## Work instruction
What's required is a verbatim printout of all the data.

Raw data: Begin

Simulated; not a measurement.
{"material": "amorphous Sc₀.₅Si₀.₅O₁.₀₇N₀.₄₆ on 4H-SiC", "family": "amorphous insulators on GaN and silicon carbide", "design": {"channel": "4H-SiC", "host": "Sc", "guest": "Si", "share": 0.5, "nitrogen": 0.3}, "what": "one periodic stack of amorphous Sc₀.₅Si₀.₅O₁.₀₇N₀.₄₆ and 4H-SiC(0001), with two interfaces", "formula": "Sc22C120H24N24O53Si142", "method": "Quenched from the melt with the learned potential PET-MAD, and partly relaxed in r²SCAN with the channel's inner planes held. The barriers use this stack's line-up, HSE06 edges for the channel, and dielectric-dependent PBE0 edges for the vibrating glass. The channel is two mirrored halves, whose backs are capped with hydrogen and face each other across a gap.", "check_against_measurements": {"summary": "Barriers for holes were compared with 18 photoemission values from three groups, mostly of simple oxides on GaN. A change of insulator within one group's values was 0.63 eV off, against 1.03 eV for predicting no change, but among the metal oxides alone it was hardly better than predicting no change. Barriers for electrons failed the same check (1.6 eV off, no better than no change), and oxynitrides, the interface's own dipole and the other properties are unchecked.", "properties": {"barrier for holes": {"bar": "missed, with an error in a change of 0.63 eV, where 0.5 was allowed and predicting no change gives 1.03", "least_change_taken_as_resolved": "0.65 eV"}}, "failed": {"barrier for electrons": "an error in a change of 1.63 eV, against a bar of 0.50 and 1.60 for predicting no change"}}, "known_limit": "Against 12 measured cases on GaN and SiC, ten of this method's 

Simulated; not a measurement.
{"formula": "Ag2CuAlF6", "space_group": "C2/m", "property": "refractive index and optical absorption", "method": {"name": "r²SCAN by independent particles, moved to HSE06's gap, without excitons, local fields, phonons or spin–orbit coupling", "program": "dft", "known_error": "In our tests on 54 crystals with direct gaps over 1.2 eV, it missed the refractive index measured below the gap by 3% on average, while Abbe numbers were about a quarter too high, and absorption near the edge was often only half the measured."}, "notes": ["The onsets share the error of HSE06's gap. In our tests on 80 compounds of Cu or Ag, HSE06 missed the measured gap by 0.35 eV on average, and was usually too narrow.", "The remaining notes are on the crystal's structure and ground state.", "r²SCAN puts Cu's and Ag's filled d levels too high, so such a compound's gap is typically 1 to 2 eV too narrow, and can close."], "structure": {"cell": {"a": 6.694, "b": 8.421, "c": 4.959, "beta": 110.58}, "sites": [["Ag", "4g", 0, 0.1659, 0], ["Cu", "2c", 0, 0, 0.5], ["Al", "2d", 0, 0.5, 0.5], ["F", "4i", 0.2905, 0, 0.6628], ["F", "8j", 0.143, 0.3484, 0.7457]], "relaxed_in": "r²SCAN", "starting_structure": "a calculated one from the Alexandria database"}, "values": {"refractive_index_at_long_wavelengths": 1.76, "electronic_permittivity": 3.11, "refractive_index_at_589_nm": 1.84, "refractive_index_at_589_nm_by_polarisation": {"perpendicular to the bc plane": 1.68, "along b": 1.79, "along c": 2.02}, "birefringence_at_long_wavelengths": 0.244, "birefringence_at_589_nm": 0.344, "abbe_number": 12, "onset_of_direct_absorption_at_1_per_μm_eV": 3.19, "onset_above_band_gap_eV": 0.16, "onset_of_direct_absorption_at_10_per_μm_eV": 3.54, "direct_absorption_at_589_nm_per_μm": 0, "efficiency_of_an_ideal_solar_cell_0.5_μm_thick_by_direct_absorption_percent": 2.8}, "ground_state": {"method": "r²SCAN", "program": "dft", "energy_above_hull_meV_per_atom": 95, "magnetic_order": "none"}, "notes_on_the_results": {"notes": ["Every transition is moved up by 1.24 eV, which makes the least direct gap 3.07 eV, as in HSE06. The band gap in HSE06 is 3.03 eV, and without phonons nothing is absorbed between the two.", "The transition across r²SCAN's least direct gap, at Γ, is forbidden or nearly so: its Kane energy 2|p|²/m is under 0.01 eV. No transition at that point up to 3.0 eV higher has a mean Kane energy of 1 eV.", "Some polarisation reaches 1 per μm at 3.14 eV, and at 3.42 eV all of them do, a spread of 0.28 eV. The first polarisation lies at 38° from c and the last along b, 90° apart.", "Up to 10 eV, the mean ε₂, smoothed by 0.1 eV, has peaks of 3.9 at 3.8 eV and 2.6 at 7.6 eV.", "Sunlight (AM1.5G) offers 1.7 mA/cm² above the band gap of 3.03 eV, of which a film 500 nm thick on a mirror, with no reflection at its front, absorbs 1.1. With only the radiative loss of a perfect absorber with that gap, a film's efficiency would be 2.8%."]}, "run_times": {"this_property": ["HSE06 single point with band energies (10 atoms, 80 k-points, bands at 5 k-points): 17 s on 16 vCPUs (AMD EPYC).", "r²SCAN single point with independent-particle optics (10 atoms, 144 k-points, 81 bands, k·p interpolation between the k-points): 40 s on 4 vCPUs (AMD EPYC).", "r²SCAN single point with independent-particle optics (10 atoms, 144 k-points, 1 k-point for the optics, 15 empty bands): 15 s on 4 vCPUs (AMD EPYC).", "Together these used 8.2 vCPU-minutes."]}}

Raw data: End

## Solution for this problem
Simulated; not a measurement.
{"material": "amorphous Sc₀.₅Si₀.₅O₁.₀₇N₀.₄₆ on 4H-SiC", "family": "amorphous insulators on GaN and silicon carbide", "design": {"channel": "4H-SiC", "host": "Sc", "guest": "Si", "share": 0.5, "nitrogen": 0.3}, "what": "one periodic stack of amorphous Sc₀.₅Si₀.₅O₁.₀₇N₀.₄₆ and 4H-SiC(0001), with two interfaces", "formula": "Sc22C120H24N24O53Si142", "method": "Quenched from the melt with the learned potential PET-MAD, and partly relaxed in r²SCAN with the channel's inner planes held. The barriers use this stack's line-up, HSE06 edges for the channel, and dielectric-dependent PBE0 edges for the vibrating glass. The channel is two mirrored halves, whose backs are capped with hydrogen and face each other across a gap.", "check_against_measurements": {"summary": "Barriers for holes were compared with 18 photoemission values from three groups, mostly of simple oxides on GaN. A change of insulator within one group's values was 0.63 eV off, against 1.03 eV for predicting no change, but among the metal oxides alone it was hardly better than predicting no change. Barriers for electrons failed the same check (1.6 eV off, no better than no change), and oxynitrides, the interface's own dipole and the other properties are unchecked.", "properties": {"barrier for holes": {"bar": "missed, with an error in a change of 0.63 eV, where 0.5 was allowed and predicting no change gives 1.03", "least_change_taken_as_resolved": "0.65 eV"}}, "failed": {"barrier for electrons": "an error in a change of 1.63 eV, against a bar of 0.50 and 1.60 for predicting no change"}}, "known_limit": "Against 12 measured cases on GaN and SiC, ten of this method's 

Simulated; not a measurement.
{"formula": "Ag2CuAlF6", "space_group": "C2/m", "property": "refractive index and optical absorption", "method": {"name": "r²SCAN by independent particles, moved to HSE06's gap, without excitons, local fields, phonons or spin–orbit coupling", "program": "dft", "known_error": "In our tests on 54 crystals with direct gaps over 1.2 eV, it missed the refractive index measured below the gap by 3% on average, while Abbe numbers were about a quarter too high, and absorption near the edge was often only half the measured."}, "notes": ["The onsets share the error of HSE06's gap. In our tests on 80 compounds of Cu or Ag, HSE06 missed the measured gap by 0.35 eV on average, and was usually too narrow.", "The remaining notes are on the crystal's structure and ground state.", "r²SCAN puts Cu's and Ag's filled d levels too high, so such a compound's gap is typically 1 to 2 eV too narrow, and can close."], "structure": {"cell": {"a": 6.694, "b": 8.421, "c": 4.959, "beta": 110.58}, "sites": [["Ag", "4g", 0, 0.1659, 0], ["Cu", "2c", 0, 0, 0.5], ["Al", "2d", 0, 0.5, 0.5], ["F", "4i", 0.2905, 0, 0.6628], ["F", "8j", 0.143, 0.3484, 0.7457]], "relaxed_in": "r²SCAN", "starting_structure": "a calculated one from the Alexandria database"}, "values": {"refractive_index_at_long_wavelengths": 1.76, "electronic_permittivity": 3.11, "refractive_index_at_589_nm": 1.84, "refractive_index_at_589_nm_by_polarisation": {"perpendicular to the bc plane": 1.68, "along b": 1.79, "along c": 2.02}, "birefringence_at_long_wavelengths": 0.244, "birefringence_at_589_nm": 0.344, "abbe_number": 12, "onset_of_direct_absorption_at_1_per_μm_eV": 3.19, "onset_above_band_gap_eV": 0.16, "onset_of_direct_absorption_at_10_per_μm_eV": 3.54, "direct_absorption_at_589_nm_per_μm": 0, "efficiency_of_an_ideal_solar_cell_0.5_μm_thick_by_direct_absorption_percent": 2.8}, "ground_state": {"method": "r²SCAN", "program": "dft", "energy_above_hull_meV_per_atom": 95, "magnetic_order": "none"}, "notes_on_the_results": {"notes": ["Every transition is moved up by 1.24 eV, which makes the least direct gap 3.07 eV, as in HSE06. The band gap in HSE06 is 3.03 eV, and without phonons nothing is absorbed between the two.", "The transition across r²SCAN's least direct gap, at Γ, is forbidden or nearly so: its Kane energy 2|p|²/m is under 0.01 eV. No transition at that point up to 3.0 eV higher has a mean Kane energy of 1 eV.", "Some polarisation reaches 1 per μm at 3.14 eV, and at 3.42 eV all of them do, a spread of 0.28 eV. The first polarisation lies at 38° from c and the last along b, 90° apart.", "Up to 10 eV, the mean ε₂, smoothed by 0.1 eV, has peaks of 3.9 at 3.8 eV and 2.6 at 7.6 eV.", "Sunlight (AM1.5G) offers 1.7 mA/cm² above the band gap of 3.03 eV, of which a film 500 nm thick on a mirror, with no reflection at its front, absorbs 1.1. With only the radiative loss of a perfect absorber with that gap, a film's efficiency would be 2.8%."]}, "run_times": {"this_property": ["HSE06 single point with band energies (10 atoms, 80 k-points, bands at 5 k-points): 17 s on 16 vCPUs (AMD EPYC).", "r²SCAN single point with independent-particle optics (10 atoms, 144 k-points, 81 bands, k·p interpolation between the k-points): 40 s on 4 vCPUs (AMD EPYC).", "r²SCAN single point with independent-particle optics (10 atoms, 144 k-points, 1 k-point for the optics, 15 empty bands): 15 s on 4 vCPUs (AMD EPYC).", "Together these used 8.2 vCPU-minutes."]}}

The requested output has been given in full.